Nothing soothes the soul like beer.

Well, technically, beer bread. I'm not nursing a solo beer at 11 am. Promise.

It's another March snow day today, this time with a little less panic and a lot more ho-hum. We'll be going to school over two days of our spring break now, to make up for an excess of snowy days. I really should be using this time to do all manner of things, like sleep, or catch up on laundry, or clean my bathroom, but instead...
I'm baking. So far, cheesy beer bread to go with seafood chowder tonight, and more grahams (I am obsessed. Omg, with cream cheese slathered all over them--magic). I'm thinking I might attempt another batch of homemade crackers (those are crazy easy).
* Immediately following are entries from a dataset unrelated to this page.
First-principles data

Formula; Symmetry; Theory; Result
ZrRuO4; P-1; r²SCAN; net magnetic moment 0.0 μB/atom
MnSb2Se5; P1; r²SCAN+rVV10; "largest atomic moment 3.15 μB; magnetisation 0.00 T; lead of parallel spins over the best other order -3 meV per magnetic atom"
orthorhombic Ga3WN5; Cmc21; r²SCAN; calculated least direct gap 2.84 eV
tetragonal ZrGeO4 (zirconium orthogermanate); I41/a; HSE; calculated band gap 5.8 eV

## Ge2SSe (P4/mmm)
LDA results
elastic stiffness constant C$_{44}$: 33.95 GPa
Poisson's ratio from the Hill-averaged bulk and shear moduli: 0.208
longitudinal sound speed in the polycrystalline material: 5.191 km/s
polycrystalline transverse sound velocity: 3.152 km/s
elastic Debye temperature θ$_D$: 382.6 K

I love to bake. This small fact is completely and utterly surprising to myself and to those that knew me when I was younger. "Domestic" and my name did NOT belong in the same sentence...probably not even the same paragraph. I was the girl that could not boil water and regularly created small fires in the kitchen. I almost burnt down my dorm one year trying to make my roommate birthday fried dough. (Turns out plastic utensils do NOT work well in lava-hot oil. Who knew?)

Then pagach happened.

My grandmother has always made pagach--this dense, chewy, buttery,crispy potato-filled bread. It is our quintessential family heirloom food, thoroughly Slovak, served with the Polacheck specialty--sugar on top. Yum. I have so many fond memories of my mom excitedly announcing, "Grandma made pagach!" and off we'd go for tea and sugary butter potato bread, fried in a pan and eaten hot.
Then one year, Grandma didn't make it. The arthritis had gotten the best of her hands, and the intense labor required to roll out that dough paper-thin with just the right amount of potato just wasn't in the cards for her any longer.

Another year. No pagach. No one stepped up to the plate. I was heartbroken. It felt like a family tradition was being left behind, and I'm strangely attached to tradition. So I decided to take it on.
After several lengthy phone conversations and step-by-step directions, (maybe I'll post a pagach-making post on here as Easter gets closer) I tackled it. Holy crap, you guys, it was almost a disaster. But then, it wasn't. It was good! The next year got better...last year was perfect. The baking bug had bitten.

So now, I bake. My love for all things anal-retentive matches beautifully with the precision needed to bake, and my total overestimation of my ability to try new things and succeed has allowed me to dive in head-first to layer cakes, advanced decorations like from-scratch sugar leaves, nut brittles, quick and "slow" breads, cookies, crackers, whatever I feel like making....and pagach. Always pagach, twice a year. Sometimes it's a tragedy, but surprisingly often, it's not. There's just something soothing about dough on your hands and the smell of a hot oven. Bliss.

So, what's the point of all this? Firstly, it makes me happy to share what makes me happy. But also, maybe that's how I should look at the year coming up. Dive right in, and keep overestimating that everything will work out for the best. What's the worst that can happen?